Tuesday 19 June 2012

1960s Modelling


The 1960s saw a revolution in many areas and modelling was just one of them. Fashions for young people changed dramatically, and teenagers and twenty-somethings were customising their clothes and creating their own styles. The influences of the 1960s designers, models and photographers are still around today. To find out more visit http://www.fabsugar.co.uk/Key-Models-from-Sixties-1960s-3115463

Revolution

There was so much going on in the 1960s that it’s almost impossible to talk about modelling without mentioning art, music, film and television. The teenagers and young people of the 1950s were confident and took charge of trends in the 1960s, creating a double society; the people who were young, free and liberated, and the generation that still dressed and acted the way of 15 years previously.

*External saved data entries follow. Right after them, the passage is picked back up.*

ML estimates for real and hypothetical materials (not calculations).

cubic HfB₁₂(100) on a tetragonal LaCuOSe(100) substrate
functional: ML-r2SCAN+rVV10 with HSE06 band edges
remark: this method failed a lab check
electron barrier: 1.42 eV

bcc Na(110) on a spinel ZnRh₂O₄(111) substrate
functional: ML-r2SCAN+rVV10 with HSE06 band edges
remark: this method failed a lab check
electron barrier: 0.99 eV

1. V4As3 (I-43d): ML-r²SCAN resistivity times mean free path 39.4 ×10⁻¹⁶ Ω m²
2. AgInSn11 (C2/m): ML-r²SCAN resistivity times mean free path 14.2 ×10⁻¹⁶ Ω m²
3. tetragonal Ag₅Sb₄ (#87): ML-r²SCAN resistivity times mean free path 16.9 ×10⁻¹⁶ Ω m²
4. rhombohedral BaYMg₂In₄ (#166): ML-r²SCAN resistivity times mean free path 23.1 ×10⁻¹⁶ Ω m²
5. tetragonal Y₃Pt₂In (#123): ML-r²SCAN resistivity times mean free path 13.5 ×10⁻¹⁶ Ω m²
6. SrTi2Cu2Au3 (Pmmn): ML-r²SCAN resistivity times mean free path 21.5 ×10⁻¹⁶ Ω m²
7. rhombohedral Cr₂TiSe₄ (#160): ML-r²SCAN resistivity times mean free path 111 ×10⁻¹⁶ Ω m²
8. monoclinic Mg₇ZrH₁₆ (#5): ML-r²SCAN resistivity times mean free path 113 ×10⁻¹⁶ Ω m²
9. tetragonal Ba₄LaAu₅ (#123): ML-r²SCAN resistivity times mean free path 14.8 ×10⁻¹⁶ Ω m²
10. orthorhombic Y₃Mn₇Ga₂ (#63): ML-r²SCAN resistivity times mean free path 32.3 ×10⁻¹⁶ Ω m²
11. monoclinic MgCa₂YS₄ (#10): ML-r²SCAN+rVV10 resistivity times mean free path 27.6 ×10⁻¹⁶ Ω m²
12. ScMnB3 (Cmcm): ML-r²SCAN resistivity times mean free path 28.2 ×10⁻¹⁶ Ω m²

## Cd3SeS2 in Imm2
ML-HSE results
E_form: -0.76 eV/atom

## KLa(SeO₃)Cl₂ in P1̄
ML-r2SCAN and r2SCAN+rVV10 results
εs: 8.4

## GaP(110) covered by Ag₂SO₄(011)
ML-r2SCAN+rVV10 results
remark: this method failed a lab check
work of separation: 1.08 J/m2

## In₀.₈₇₅Al₀.₁₂₅Sb/InAs (substrate: In₀.₅Al₀.₅Sb(001))
ML-HSE06 with spin–orbit coupling results
remark: this method failed a lab check
valence band lineup (In₀.₈₇₅Al₀.₁₂₅Sb measured from InAs): 0.39 eV

## Na₄Nb₂S₁₁ in C2
ML-r²SCAN results
E_form: -0.96 eV/atom

## Fm-3m NdN(100) on Fm-3m KI(100)
ML-r2SCAN+rVV10 with HSE06 band edges results
remark: 4f levels left out
valence band lineup (NdN measured from KI): 2.67 eV

## ordered Cs₁.₅K₀.₅GeO₃ in P4mm
ML-r²SCAN results
shear modulus G: 15.8 GPa

## Mn in P6₃/mmc, dilute Sc impurity
ML-r²SCAN results
heat of solution with respect to the pure elemental solute: 0.04 eV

# Learned estimates of DFT results

[ML-r2SCAN with HSE06 band edges] Au3Cu on α-Ga2O3(11-20) (remark: this method failed a lab check): Schottky barrier Φn = 1.18 eV
[ML-r2SCAN+rVV10] Ga2Se4Te [I4/m], (100) surface: VBM depth below vacuum = 6.06 eV
[ML-r2SCAN on a learned potential's paths] Ag2GeS3 [Cmc21], Ag migration by the interstitial mechanism, charge: 1, path: the easiest: activation barrier for hopping = 0.06 eV
[ML-r2SCAN+rVV10] BiO3Sc [P21/m], (001) surface, from the bulk band edges: VBM depth below vacuum = 5.26 eV
[ML-r²SCAN] Ca9Ga10Mg4Na6Zn6 [Pbcm]: bulk modulus = 37.2 GPa
[ML-r²SCAN] V3Ru4Pt2 [Ama2] (remark: without LO-TO splitting): highest optical phonon frequency at Γ = 275 cm^-1
[ML-HSE06] MoSSe [R3m], nitrogen substituting for selenium (N_{Se}) (remark: further charges may be stable): (0/−1) defect level above the top of the valence band = 0.15 eV
[ML-r2SCAN+rVV10] Co(0001)/Ti2N(110) (remark: this method failed a lab check): separation work = 3.60 J/m2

Task: estimate the ML-r2SCAN+rVV10 with HSE06 band edges result for monolayer MoSe2 on ZrSiS (remark: this method failed a lab check).
Answer: Schottky barrier to the conduction band 1.1 eV

Q: What does ML-r2SCAN meta-GGA give for CaGaPt3 (space group P-62m)?
A: The modulus of rigidity is 48 GPa.

Q: What does ML-r2SCAN meta-GGA give for Rh with Cu in solid solution (850 K)?
A: The Gibbs free energy of grain boundary segregation is -0.2 eV.

Task: estimate the ML-r2SCAN+rVV10 with HSE06 band edges result for rhombohedral SnSb₂Te₄(0001)/tetragonal ZrO₂(001).
Answer: valence-band edge of SnSb₂Te₄ above that of ZrO₂ 3.9 eV

Task: estimate the ML-HSE06 hybrid DFT result for amorphous Al54Si46 oxynitride with 17% N (remark: a learned potential made the glass).
Answer: estimated E_gap (incl. tail states) 4.6 eV

Q: What does ML-r2SCAN and r2SCAN+rVV10 give for Nb(NH₃)₃F₅ (space group P2₁/c)?
A: The total (electronic + ionic) dielectric constant is 5.4.

Q: What does ML-r2SCAN meta-GGA give for LiNb₈F₁₀ (lithium niobium fluoride) (space group I4₁/amd)?
A: The estimated band gap is 0.0 eV.

Q: What does ML-r2SCAN meta-GGA give for a neutral Sn vacancy (VSn) in Ba₂SnO₄ (barium tin oxide) (space group I4/mmm) (in the tin-rich limit)?
A: The energy of formation is 10.2 eV.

* Ta2O5(100) deposited on cubic ZnS(110), coincidence cell 2: ML-r2SCAN+rVV10 with HSE06 band edges CBO (Ta2O5 relative to ZnS) -1.00 eV
* Fm-3m NaCl(100) on Ia-3 Gd2O3(110): ML-r2SCAN+rVV10 with HSE06 band edges (remark: 4f levels left out) CBO (NaCl relative to Gd2O3) 0.18 eV
* KPrO2(10-14) deposited on MgGeN2(120): ML-r2SCAN+rVV10 with HSE06 band edges (remark: 4f levels left out) CBO (KPrO2 relative to MgGeN2) -0.02 eV
* Fm-3m KCl(100) on Cmc21 Ca3Ti2O7(100): ML-r2SCAN+rVV10 with HSE06 band edges CBO (KCl relative to Ca3Ti2O7) 0.94 eV
* Na2Se(111) deposited on trigonal La2O3(0001): ML-r2SCAN+rVV10 with HSE06 band edges CBO (Na2Se relative to La2O3) -1.19 eV
* HfS2(0001) deposited on AlGa3N4(010) [wurtzite (11-20)]: ML-r2SCAN+rVV10 with HSE06 band edges CBO (HfS2 relative to AlGa3N4) -2.32 eV
* P-3m1 HfS2(0001) on 4H SiC(0001)A: ML-r2SCAN+rVV10 with HSE06 band edges CBO (HfS2 relative to SiC) -1.12 eV
* MgF2(100) deposited on K2S3(110), coincidence cell 2: ML-r2SCAN+rVV10 with HSE06 band edges CBO (MgF2 relative to K2S3) 1.29 eV
* Mg2NF(101) deposited on BaSrTi2O6(110) [perovskite (100)]: ML-r2SCAN+rVV10 with HSE06 band edges CBO (Mg2NF relative to BaSrTi2O6) 1.79 eV
* Rb2S(111) deposited on Ge(110), coincidence cell 2: ML-r2SCAN+rVV10 with HSE06 band edges CBO (Rb2S relative to Ge) 1.67 eV
* V2MoO8(010) deposited on cubic ZnS(110): ML-r2SCAN+rVV10 with HSE06 band edges CBO (V2MoO8 relative to ZnS) -2.54 eV
* P63/mmc K3P(10-10) on Pbam PbZrO3(001): ML-r2SCAN+rVV10 with HSE06 band edges CBO (K3P relative to PbZrO3) -0.58 eV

Learned estimates of DFT results for materials that may not exist (not first-principles results)

ML-r²SCAN+rVV10 with HSE06 band edges run on silicon disulfide in P2₁/c, Sb incorporated on the Si sublattice (Sb_Si) (remark: further charges may be stable) finished: (0/+) CTL above the VBM = 1.77 eV
ML-DFT-HSE06 run on strontium tungstate in I4₁/a, Dy incorporated on the Sr sublattice (Dy_Sr) (remark: further charges may be stable; 4f levels left out) finished: (0/+) CTL above the VBM = 4.97 eV
ML-DFT-HSE06 run on germanium dioxide in P3₁21, Ti incorporated on the Ge sublattice (Ti_Ge) (remark: further charges may be stable) finished: (0/+) CTL above the VBM = 0.54 eV
ML-r²SCAN with HSE06 band edges run on zincblende magnesium telluride, O incorporated on the Te sublattice (O_Te) (remark: further charges may be stable) finished: (0/+) CTL above the VBM = 0.16 eV
ML-r²SCAN with HSE06 band edges run on KAlO2 in R-3m, O vacancy (remark: further charges may be stable) finished: (0/+) CTL above the VBM = 4.16 eV
ML-DFT-HSE06 run on Cr₄SiS₈ in F4̄3m, Al incorporated on the Si sublattice (Al_Si) (remark: further charges may be stable) finished: (0/+) CTL above the VBM = 0.08 eV
ML-DD-RSH-CAM run on Ba₄Al₄VO₁₂ in Cm, O monovacancy (v_O) (remark: further charges may be stable) finished: (0/+) CTL above the VBM = 3.85 eV
ML-DFT-HSE06 run on Na₂PtH₆ in Fm3̄m, Cr incorporated on the Na sublattice (Cr_Na) (remark: further charges may be stable) finished: (0/+) CTL above the VBM = 3.32 eV
ML-r²SCAN with HSE06 band edges run on hilgardite-type Ba₂B₅O₉Cl, Cl monovacancy (V_Cl) (remark: further charges may be stable) finished: (0/+) CTL above the VBM = 4.97 eV
ML-r²SCAN with HSE06 band edges run on InGa₃N₄ in P3m1, C incorporated on the N sublattice (C_N) (remark: further charges may be stable) finished: (0/+) CTL above the VBM = 0.18 eV
ML-DFT-HSE06 run on MgCd₃Te₄ in P4̄3m, In incorporated on the Cd sublattice (In_Cd) (remark: further charges may be stable) finished: (0/+) CTL above the VBM = 1.96 eV
ML-DD-RSH-CAM run on sodium selenide in Fm3̄m, Li interstitial defect (Liᵢ) (remark: further charges may be stable) finished: (0/+) CTL above the VBM = 4.19 eV
ML-DFT-r2SCAN run on silicon carbide in F4̄3m, N incorporated on the C sublattice (N_C) (remark: further charges may be stable) finished: (0/+) CTL above the VBM = 2.18 eV
ML-r²SCAN with HSE06 band edges run on BaNiO₂ in Cmcm, N incorporated on the O sublattice (N_O) (remark: further charges may be stable) finished: (0/+) CTL above the VBM = 0.59 eV
ML-DD-RSH-CAM run on MgAl₄As₄Te in P2₁, Nb incorporated on the Te sublattice (Nb_Te) (remark: further charges may be stable) finished: (0/+) CTL above the VBM = 0.71 eV
ML-r²SCAN with HSE06 band edges run on InGa2P3 in P-4m2, P vacancy (remark: further charges may be stable) finished: (0/+) CTL above the VBM = 1.10 eV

Machine-learning estimates for possibly hypothetical materials (not first-principles results):

At the ML-HSE06 level, the AgGd2RbS4(100) surface (space group Cmcm) (from the bulk band edges) shows a VBM depth below vacuum of 5.14 eV.

At the ML-r2SCAN+rVV10 level, AlOsMnV (space group F-43m) shows a bulk elastic modulus of 190 GPa.

At the ML-HSE06 level, the NiGd2RbS4(110) surface (space group Cmcm) (from the bulk band edges) shows a VBM depth below vacuum of 4.25 eV.

At the ML-r2SCAN+rVV10 level, InBa2SbAs (space group P2_1/m) shows a bulk elastic modulus of 29.2 GPa.

According to ML-r2SCAN+rVV10, amorphous Zr93Ti7 oxide (remark: a learned potential made the glass) has a volumetric mass density of 5.43 g cm⁻³.

According to ML-r2SCAN+rVV10 with HSE06 band edges, P21/m Ta2Se3(10-1) on P41212 SiO2(100) (remark: this method failed a lab check) has a Schottky barrier to the conduction band of 3.31 eV.

According to ML-r²SCAN, RuSc8Si7O28 (space group Cm) (temperature: 300) has a lattice contribution to the thermal conductivity at room temperature (directional average, single isotope per element, r2SCAN + BTE) of 5.2 W m-1 K-1.

At the ML-r2SCAN+rVV10 level, CaCoC (space group P4/nmm) shows a plasma frequency of 3.32 eV.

Properties predicted by machine learning

We ran ML-r2SCAN+rVV10 on monolayer WSSe (Se side down) on CoSi2(110) and found that its unrelaxed work of separation W_sep is 0.45 J m⁻².
We ran ML-r2SCAN+rVV10 on 1L-α-In₂Se₃ (tetrahedral In down) on an IrO₂(110) electrode and found that its unrelaxed work of separation W_sep is 1.08 J m⁻².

Estimates, from a fitted model

# ML-estimated high-frequency dielectric constant; ML-estimated room-temperature thermal conductivity [W/(m K)]; ML-estimated bandgap [electron volts]
Ca3ZnNb2O9 is 4.41 1.85 3.88
Ta0.8Sn0.2Br5 is 4.51 0.65 2.14
K3NbSe4 is 4.22 0.93 2.52
Rh0.08Hf0.92F4 (C2/c, monoclinic) is 2.23 2.67 4.34
Na2AlF5 is 1.73 3.46 10.78
SbTl2GaSe4 is 9.0 0.372 1.42
EuZrCdAsO3 is 7.7 1.74 1.39
Pm-3m Cu3MgNb2O9 is 4.67 2.49 2.43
formula, symmetry, theory, estimated aV (lowest direct gap) [eV]
TlTaF6, Fm-3m, ML-r2SCAN, 6.1
Sn6GeO8, P63mc, ML-r2SCAN, 3.2
Al3Cr5Bi6Ru3O32, P21/m, ML-r²SCAN+U, 1.2
SrAl2S4, Pnma, ML-r2SCAN, 1.5
LaBiOS2, Imm2, ML-r2SCAN, 2.4
RhV3O9, C2/c, ML-r2SCAN, 0.4
YSb5O12, Pnma, ML-r2SCAN, -4.3
K4TiO4, P-1, ML-r2SCAN, -4.3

# Machine-learning estimates (not simulated directly)

ML-r2SCAN run on La-Al-Co-Au compound La4Al5CoAu4 [P21/c] finished: ωp = 2.34 eV
ML-r2SCAN run on crystalline Ta3MnN4 on amorphous Al2O3 with 4.5 O/nm² between them (remark: a learned potential made the glass; this method failed a lab check) finished: Φm,eff = 5.05 eV
ML-r2SCAN with HSE06's shift run on melt-quenched amorphous ZrO2-Ta2O5 (molar ratio 92.5:7.5) (remark: a learned potential made the glass; this method failed a lab check) finished: estimated Tauc bandgap Eg = 4.93 eV
ML-r2SCAN run on Hf-Cu-Au compound HfCuAu [P4/nmm] finished: estimated band gap = 0.00 eV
# Properties predicted by machine learning for possibly hypothetical materials (not first-principles results)

[ML-r2SCAN] Ti2AgZn6Ga (C2/m): plasma frequency along the direction where it is lowest = 2.94 eV
[ML-r2SCAN] LaFe2Ag3 (P6/mmm): plasma frequency along the direction where it is lowest = 2.99 eV
[ML-r2SCAN] Zr12CuAgPd2 (P4/mmm): plasma frequency along the direction where it is lowest = 3.10 eV
[ML-r2SCAN] CaMg2Ga4 (C2/c): plasma frequency along the direction where it is lowest = 2.93 eV
[ML-r2SCAN] Ir2ZnGa5 (P42/m): plasma frequency along the direction where it is lowest = 2.33 eV
[ML-r2SCAN] YRhCd2 (Cmcm): plasma frequency along the direction where it is lowest = 3.43 eV
[ML-r2SCAN] Ca2ScCu5Si2 (Pmm2): plasma frequency along the direction where it is lowest = 2.66 eV
[ML-r2SCAN] CrFeNi2Os9Au (P1): plasma frequency along the direction where it is lowest = 2.36 eV
[ML-r2SCAN] Y2IrSi2 (P4/mbm): plasma frequency along the direction where it is lowest = 2.97 eV
[ML-r2SCAN] Sr3PdZn2 (Pnma): plasma frequency along the direction where it is lowest = 1.80 eV
[ML-r2SCAN] Ca6Sc6SiAg10Sn (Pmm2): plasma frequency along the direction where it is lowest = 1.73 eV
[ML-r2SCAN] Sc2CuAgPd4 (I4/mmm): plasma frequency along the direction where it is lowest = 3.87 eV
[ML-r2SCAN] LaNiPdSi2 (I-4m2): plasma frequency along the direction where it is lowest = 4.31 eV
[ML-r2SCAN] ZrVB3 (Cmcm): plasma frequency along the direction where it is lowest = 2.91 eV
[ML-r2SCAN] NbFe6Ga5 (Immm): plasma frequency along the direction where it is lowest = 1.68 eV
[ML-r2SCAN] Sc8Fe2Ag (Imm2): plasma frequency along the direction where it is lowest = 0.92 eV
[ML-r2SCAN] RhGa6 (C2/c): plasma frequency along the direction where it is lowest = 4.15 eV
[ML-r2SCAN] BaCa2Mg (P4mm): plasma frequency along the direction where it is lowest = 2.55 eV
[ML-r2SCAN] CoPd12Al3 (P4mm): plasma frequency along the direction where it is lowest = 3.06 eV
[ML-r2SCAN] Ni3IrSi4 (R3): plasma frequency along the direction where it is lowest = 2.87 eV
[ML-r2SCAN+U] MgFe(AsO4)2 (P21/m): plasma frequency along the direction where it is lowest = 0.31 eV
[ML-r2SCAN+U] CrTcO4 (C2/m): plasma frequency along the direction where it is lowest = 0.35 eV
[ML-r2SCAN] Ta6Cr5Ir (Immm): plasma frequency along the direction where it is lowest = 4.37 eV
[ML-r2SCAN] Ti2Pd4Fe3 (P-31m): plasma frequency along the direction where it is lowest = 2.76 eV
Learned estimates of DFT results for materials that may not exist (not simulated directly).

We ran ML-HSE06 on amorphous As26Ga12Se62 (remark: a learned potential made the glass) and found that its estimated energy gap excluding band tails is 2.1 eV.

When orthorhombic Er2ZnSi3 (#69) is calculated with ML-r2SCAN, the Drude plasma energy ħΩ_p is 3.6 eV.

- BaNi2Bi intermetallic (Pnma), (011) facet: ML-r²SCAN γ_surf 0.58 J/m²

Learned estimates of DFT results for materials that may not exist (not first-principles results):

[ML-r2SCAN+U and HSE06] PtCrSbO6 (P21): static k value = 11.1
[ML-r2SCAN+U+rVV10 and HSE06] CoTl2O3Br2 (P-1, #2): static k value = 11.6
[ML-r2SCANh] Na2NbO2(AsO4) (C2/c, #15): static k value = 11.0
[ML-r2SCAN+rVV10 and PBEsol+U] PtPO3 (R-3, #148): static k value = 8.0
[ML-r2SCAN meta-GGA] BaLaScZrO6 (Pc, #7): static k value = 34.4
[ML-r2SCAN meta-GGA] FeScO3 (Cm, #8): static k value = 19.1
[ML-HSE06 hybrid DFT] Co3Y4O9 (R3, #146): static k value = 16.2
[ML-r2SCAN+U and PBEsol+U] In3VO6 (R-3, #148): static k value = 13.7
[ML-r2SCAN meta-GGA] aluminium antimonate (I41md, #109): static k value = 10.5
[ML-r2SCAN meta-GGA] Cs2KOsO6 (Pmn21, #31): static k value = 7.2
[ML-r2SCAN and r2SCAN+rVV10] BaNa2ZnP2 (R3m, #160): static k value = 15.6
[ML-r2SCAN+U and HSE06] FeSb3(PO4)6 (R3, #146): static k value = 6.8
[ML-r2SCAN and HSE06] In(SO4)Cl (P21/c, #14): static k value = 7.1
[ML-HSE06 hybrid DFT] lithium metavanadate (R3c, #161): static k value = 24.6
[ML-r2SCAN meta-GGA] Li4OI2 (I4/mmm, #139): static k value = 10.3
[ML-r2SCAN meta-GGA] BaGeHf3O9 (P-6c2, #188): static k value = 15.4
{"compound": "Ba(110)/rhombohedral oxyfluoride-type YOF(0001) stack", "method": "ML-r2SCAN+rVV10", "remark": "this method failed a lab check", "work of interfacial separation per unit area [J/m2]": 0.40}
{"compound": "Ta(110)/BN(0001) (layered boron nitride type) stack", "method": "ML-r2SCAN+rVV10", "remark": "this method failed a lab check", "work of interfacial separation per unit area [J/m2]": 0.43}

a Co(0001) coating on tetragonal zirconia-type HfO2(101) was studied in ML-r2SCAN+rVV10 with HSE06 band edges, where its electron barrier equals 2.47 eV.
a film of rhombohedral Bi4Se3(0001) on cubic MgS(100) was studied in ML-r2SCAN+rVV10 with HSE06 band edges (remark: this method failed a lab check), where its electron barrier equals 2.34 eV.
a-Sb32Te68 (at.%) was studied in ML-r2SCAN+D3 (remark: a learned potential made the glass), where its predicted gap without tail states equals 0.88 eV.
the junction between Sr0.5Pb0.5Zr0.75Sn0.25O3 and Sr0.5Ba0.5HfO3, coherently strained to (001)-oriented Ba0.5Sr0.5TiO3 was studied in an ML model of a dielectric-dependent hybrid + SOC (remark: this method failed a lab check), where its electron barrier from the first layer into the second equals 0.60 eV.
Within an ML model of the study of a defect (r2SCAN, against HSE06's band edges), As on Si's site in Sc2Si2O7 in Fd-3m (remark: further charges may be stable) is found to have a defect's formation energy in mid-gap, under the growth that favours it of 1.63 eV.
Within ML-DD-RSH-CAM, a vanadium-on-La antisite defect in LaV3O9 in P2_1/m (remark: further charges may be stable) is found to have a transition level above valence band (0/-1) of 2.82 eV.
Within ML-r²SCAN, a dilute Mn impurity in body-centered tetragonal In is found to have a heat of solution from its element of 0.41 eV.
Within ML-r²SCAN, Zn and Cu on each other's sites in Cu2Zn3 in P-3m1 (charge: 0) is found to have an energy to exchange two nearby atoms of 0.20 eV.
AlSb/In0.9375Al0.0625As0.875P0.125 on GaAs(001) was studied in ML-HSE06 + SOC (remark: this method failed a lab check), where its electron barrier from the first layer into the second equals -0.41 eV.
Within ML-HSE06 + SOC, the junction between AlP0.1875As0.8125 and Ga0.125Al0.875As, coherently strained to (001)-oriented In0.875Ga0.125P (remark: this method failed a lab check) is found to have an electron barrier from the first layer into the second of 0.16 eV.
K4SnSi7As12 in Cm was studied in ML-HSE, where its predicted band gap equals 1.26 eV.
a film of fcc Rh(111) on cubic ZnS(100) was studied in ML-r2SCAN+rVV10 with HSE06 band edges (remark: this method failed a lab check), where its electron barrier equals 1.97 eV.
Within ML-r²SCAN, the Sc2Zn2Y (111) surface in P4/mbm is found to have a surface energy of 1.37 J/m2.
Sr2NiRh in P21/m was studied in ML-r²SCAN, where its predicted band gap equals 0.00 eV.
Within ML-r2SCAN+rVV10, B38H36 in P-1 is found to have an electron effective mass of 5.1 m_e.
RaAtCl in P4/nmm was studied in ML-r2SCAN+rVV10, where its predicted band gap equals 4.01 eV.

ML-r²SCAN+rVV10 gives ScAl3BrO4F3 (Cm) a constant-volume specific heat capacity at 298 K of 0.67 J g⁻¹ K⁻¹.
ML-r²SCAN gives Mn₂Si₁₀H₁₀ (P6₄22, no. 181) a constant-volume specific heat capacity at 298 K of 0.84 J g⁻¹ K⁻¹.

PdMg₂S₃ (space group Immm, No. 71) was studied in ML-r2SCAN meta-GGA, where its high-frequency dielectric constant equals 8.7.
Within ML-HSE06 hybrid DFT, NaBrO₄·2H₂O (space group P1̄, No. 2) is found to have a high-frequency dielectric constant of 2.20.
Within ML-HSE06, on the structure from r²SCAN+U, ordered Mg₀.₂₅Cd₀.₂₅Zn₀.₅O (space group Pmn2₁, No. 31) is found to have a high-frequency dielectric constant of 3.65.
ZrMoI₄ (space group P3₂21, No. 154) was studied in ML-r2SCAN meta-GGA, where its electronic part of the relative permittivity at the r²SCAN level equals 7.06.
BaMoO₄ (space group I4₁/amd, No. 141) was studied in ML-r2SCAN meta-GGA, where its electronic part of the relative permittivity at the r²SCAN level equals 2.99.
LiTlHAsO₃ (space group P1, No. 1) was studied in ML-r²SCAN and r²SCAN+rVV10, where its high-frequency dielectric constant equals 3.56.
Within ML-r2SCAN meta-GGA, KZnSi₃N₇O₄ (space group P1̄, No. 2) is found to have a high-frequency dielectric constant of 2.66.
K₃TaNb₂(LaO₃)₆ (space group P1̄, No. 2) was studied in ML-HSE06, on the structure from r²SCAN, where its ε_∞ (HSE06) equals 3.72.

The demands of the youth market encouraged the production of cheap, bright fashions that could be bought in small boutiques or on market stalls. Heavily influenced by the new music that was appearing, young people began to design their own fashions, rather than waiting for the traditional designers to do it for them. They, along with established designers, experimented with colour, fabric and imported ideas from non-western cultures.

A Modelling Career

The impact of television, radio and magazines was huge. Actresses like Diana Rigg shot to fame, as did pop singers. Their styles of clothing and hair were copied across the world by young people who had more disposable income than ever before. These stars, particularly the women, acted as role models to young women who were beginning to question to “ideal” of marrying and becoming a housewife.

Modelling became a career in its own right in the 1960s. This was the start of the Supermodel phenomenon, where models themselves could sell the clothes – if Twiggy was wearing it, it was an immediate success. Models with very slim figures, huge, heavily made-up eyes and child-like looks were almost guaranteed fame, as they could wear the Mary Quant mini-skirts and the high fashion from houses that had taken hold of the trends and were providing what the market wanted rather than what it thought they should have.